After two years back in the UK, trying and failing trying to get on the property ladder and fully comprehending the limitations of a health service we’d specifically returned for, we did it all again: boxes, ferrying the cat, that first thrilling, nervous taxi ride, the take-outs, flatpack and broken language. Except this time it was planned in the extreme. We have a four-year old but mostly because now we are post-Brexit and a move to Europe is infinitely more stressful and complicated.
My husband and child have Swiss citizenship which certainly makes the immigration aspect a little easier but coming from the UK means moving this time is like doing so blindfolded with your hands tied behind your back.
This time our cat's pet passport, acquired at great cost, declaring her microchipped and not a rabies risk used for her travel from London to Prague and Prague to Glasgow, was deemed worthless.
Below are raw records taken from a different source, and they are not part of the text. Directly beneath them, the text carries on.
N 8.683 12.691 8.112
Ti 4.677 0.676 10.232
Ti 11.354 0.663 10.225
Ti 0.666 2.009 10.23
Ti 7.352 2.007 10.224
Ti 3.338 3.336 10.226
Ti 10.02 3.34 10.223
Ti 6.002 4.656 10.222
Ti 12.685 4.674 10.226
Ti 1.994 6.014 10.234
Ti 8.695 5.983 10.212
N 6.68 6.679 10.234
Ti 11.377 7.344 10.221
Ti 4.656 7.35 10.216
N 9.351 8.014 10.235
Ti 0.677 8.683 10.225
Ti 7.333 8.71 10.215
Ti 3.349 10.021 10.234
Ti 10.026 10.038 10.213
Ti 6.014 11.351 10.222
Ti 12.693 11.359 10.226
Ti 2.007 12.69 10.224
Ti 8.679 12.686 10.228
N 0.003 0.003 10.259
N 6.679 0 10.259
N 2.671 1.336 10.261
N 9.351 1.334 10.262
N 5.344 2.669 10.261
N 12.021 2.67 10.262
N 1.334 4.01 10.261
N 8.014 4.004 10.253
N 4.002 5.343 10.251
N 10.69 5.344 10.253
N 0.003 6.679 10.263
N 2.67 8.017 10.263
N 5.34 9.35 10.257
N 12.027 9.353 10.253
N 1.34 10.687 10.26
N 8.017 10.689 10.261
N 4.012 12.025 10.262
N 10.687 12.027 10.258
Ti 6.683 6.677 12.211
Ti 9.346 8.011 12.211
N 11.36 0.648 12.284
N 4.669 0.69 12.304
N 0.655 2.025 12.302
N 7.355 1.99 12.289
N 3.346 3.328 12.293
N 10.008 3.356 12.291
N 6.004 4.7 12.303
N 12.692 4.661 12.29
Ti 4 5.343 12.349
N 1.993 6.032 12.319
N 8.676 6.026 12.333
N 4.69 7.323 12.281
N 11.332 7.368 12.298
N 0.675 8.666 12.287
N 7.359 8.665 12.337
N 3.344 10.033 12.322
N 10.027 9.99 12.273
N 6.024 11.328 12.28
N 12.685 11.374 12.298
N 2.015 12.676 12.285
N 8.675 12.703 12.301
Ti 6.692 0 12.385
Ti 13.356 0.002 12.37
Ti 2.682 1.344 12.393
Ti 9.346 1.342 12.381
Ti 5.354 2.685 12.382
Ti 12.023 2.674 12.403
Ti 1.326 4.017 12.372
Ti 8.023 4.023 12.391
Ti 10.669 5.346 12.371
Ti 13.351 6.685 12.408
Ti 2.681 8.017 12.383
Ti 5.366 9.337 12.396
Ti 12.026 9.359 12.353
Ti 1.349 10.687 12.386
Ti 8.008 10.661 12.415
Ti 4.009 12.022 12.373
Ti 10.685 12.018 12.398
O 7.88 3.934 14.344
O 1.161 10.568 14.344
O 10.494 11.849 14.341
O 6.51 13.235 14.332
O 0.198 0.111 14.428
O 2.472 1.236 14.35
O 9.531 1.433 14.424
O 11.815 2.534 14.351
O 1.511 4.135 14.438
O 3.809 5.221 14.387
O 10.822 5.391 14.404
O 13.071 6.601 14.365
O 5.252 9.141 14.369
O 12.232 9.477 14.407
O 8.229 10.686 14.387
O 4.219 12.138 14.419
O 5.582 2.834 14.451
O 2.935 8.085 14.453
H 5.166 5.186 15.134
H 11.505 8.374 15.138
P 1.293 0.845 15.234
P 10.639 2.135 15.244
P 6.656 3.657 15.212
P 11.829 6.253 15.19
P 4.041 8.824 15.243
P 13.33 10.196 15.221
H 3.616 10.938 15.226
P 9.296 11.427 15.2
P 5.326 12.866 15.22
H 8.86 0.168 15.253
H 4.977 1.626 15.284
H 0.818 2.933 15.304
H 10.147 4.213 15.349
P 2.59 4.856 15.259
H 2.249 6.968 15.301
H 12.918 12.293 15.273
O 6.032 5.038 15.622
O 11.083 7.574 15.589
O 3.459 10.149 15.827
O 8.718 12.735 15.838
O 4.774 0.824 15.852
O 0.715 2.14 15.897
O 10.102 3.423 15.95
O 2.043 6.175 15.887
O 12.765 11.5 15.868
H 11.3 0.104 16.235
H 7.535 1.842 16.328
H 3.249 2.862 16.321
H 0.575 8.183 16.301
H 9.956 9.431 16.274
H 6.012 10.874 16.265
H 1.97 12.212 16.304
H 12.424 4.388 16.514
H 4.724 6.885 16.453
C 11.147 1.117 16.615
C 0.471 9.222 16.626
C 9.796 10.458 16.608
C 5.835 11.893 16.621
C 1.827 13.243 16.64
C 7.188 2.818 16.69
C 3.123 3.893 16.661
C 12.348 5.463 16.709
C 4.564 7.935 16.704
H 2.819 0.283 16.87
H 12.127 1.508 16.898
H 4.122 4.271 16.905
H 0.011 5.827 16.851
H 5.559 8.34 16.928
H 1.478 9.583 16.854
H 10.767 10.865 16.899
H 6.812 12.304 16.88
H 8.084 3.354 17.01
H 7.897 10.001 17.546
H 9.242 0.716 17.569
H 5.264 2.272 17.551
H 3.94 11.526 17.616
H 1.229 3.672 17.716
H 2.671 7.647 17.706
H 11.958 8.916 17.683
H 13.306 12.918 17.676
C 10.219 1.116 17.833
C 8.844 10.483 17.807
C 6.234 2.645 17.874
C 2.262 3.959 17.928
H 10.509 5.379 17.879
C 3.651 8.075 17.926
C 12.949 9.334 17.874
C 4.923 11.932 17.851
C 0.945 13.301 17.891
C 11.529 5.765 17.969
H 11.434 6.847 18.074
H 3.493 9.137 18.141
H 12.803 10.39 18.125
H 8.612 11.521 18.066
H 0.828 0.985 18.208
H 10.063 2.14 18.173
H 4.78 12.972 18.156
H 7.066 0.724 18.325
H 2.243 4.991 18.295
H 6.074 3.611 18.361
H 2.903 2.024 18.605
H 12.189 3.085 18.628
H 10.999 12.624 18.6
H 5.753 10.124 18.659
H 1.716 11.46 18.684
Cl 7.649 5.997 18.759
H 0.418 7.574 18.785
H 9.672 8.745 18.783
C 6.836 1.652 18.868
H 4.477 6.343 18.901
C 10.808 0.284 18.966
C 2.851 3.048 19
C 9.458 9.793 19.021
C 5.537 11.144 19.001
C 1.56 12.492 19.027
C 4.237 7.383 19.148
C 0.236 8.621 19.055
H 11.785 0.695 19.241
H 7.798 2.041 19.219
H 3.88 3.355 19.198
C 12.194 5.184 19.221
H 13.28 5.314 19.153
H 1.223 9.06 19.233
H 10.423 10.265 19.241
H 6.506 11.584 19.256
H 2.555 12.888 19.253
H 5.197 7.848 19.406
C 11.856 3.721 19.455
H 10.775 3.604 19.567
H 4.963 1 19.759
H 8.93 13.177 19.948
H 3.69 10.636 20.02
C 5.958 1.334 20.068
H 11.86 5.755 20.086
H 2.374 6.889 20.146
H 7.623 9.339 20.085
H 13.079 12.069 20.099
C 9.912 0.233 20.193
H 1.05 2.703 20.161
H 11.783 8.227 20.191
C 4.661 11.084 20.243
C 2.07 3.065 20.302
C 12.763 8.688 20.326
C 8.569 9.859 20.253
C 0.711 12.491 20.289
H 12.316 3.349 20.371
C 3.31 7.417 20.353
H 8.343 10.894 20.522
H 9.752 1.233 20.605
H 3.055 8.443 20.634
H 12.604 9.724 20.636
H 0.571 0.148 20.668
H 6.404 0.542 20.673
H 5.829 2.21 20.703
H 2.016 4.078 20.71
H 4.482 12.081 20.651
Cl 5.438 4.716 20.909
Mo 7.613 5.686 21.023
H 5.132 10.482 21.022
H 10.348 12.971 20.978
H 2.554 2.438 21.054
H 13.26 8.169 21.147
H 9.049 9.38 21.106
H 1.179 11.902 21.079
Cl 9.758 6.665 21.217
H 3.781 6.939 21.211
Cl 8.425 3.725 21.812
Cl 6.759 7.306 22.348

A slab (C36H90N80O27P9Ti80), relaxed in r2SCAN+rVV10 with the first 80 atoms held:
322
Lattice="13.3585 0 0 0 13.3585 0 0 0 30" pbc="T T F"
N 0 0 6
N 6.679 0 6
Ti 4.676 0.668 6
Ti 11.355 0.668 6
N 2.672 1.336 6
N 9.351 1.336 6
Ti 0.668 2.004 6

Instead we needed a special EU certificate. Yes, it said the exact same thing about the exact same pet but rules are rules. That rule might have cost us £350 with our local vet had we not discovered there are a plethora of "travelling vets" who offer this service for a third of the price.
The next big difference? Shipping. It’s true that this time we had accumulated 25 boxes of family detritus compared to our six boxes of jeans, jumpers and books of our Prague move but we hadn’t expected to have to itemise each item within each box, "10 x knickers, 1 x lemon squeezer, 2 x talking Teletubbies (Lala and Po)" or try and guess the second-hand retail value for customs. Though it did remind me there’s fairly good resale margins in used underwear. We used a service called SendMyBag which allows you to send anything from a suitcase to a banjo. They have been prompt on online chat and led us through the customs documents - even if we did once again have to itemise our goods for Swedish customs, yes, we do have 110 books, yes they're all for personal use. So far so good and soon our boxes will come and we can stop washing our socks in the kitchen sinks and using rolled-up coats as pillows.
Unlike in Prague, our early days involved a trip to the migration centre where everyone was unstintingly kind and warm but where it was no doubt that as a so-called "trailing spouse" from the UK, I might be waiting quite some time for my "personal number" - something which you need for everything from booking a yoga class to accessing healthcare.
Like 62% of Scots I voted to remain in Europe and I still feel my cheeks burning when a Swede inevitably mentions "that Brexit issue" as I try to explain: not me and not my country.
Overall, I will take the extra customs measures and pet certificates. I’ll do yoga at home, depend on my spouse for my right to work and endure the slightly white-knuckle ride that is waiting for healthcare access as a chronically ill person because it is all a privilege. I’m aware of all the Scots who might want to relocate for so many reasons who cannot. I’m even more deeply aware of how frustrating and limiting that lack of right to movement and the opportunities that go with it for young people.
So a little extra red tape, a few forms, a little more of the unknown is worth it all. I’m delighted and proud to be a European again.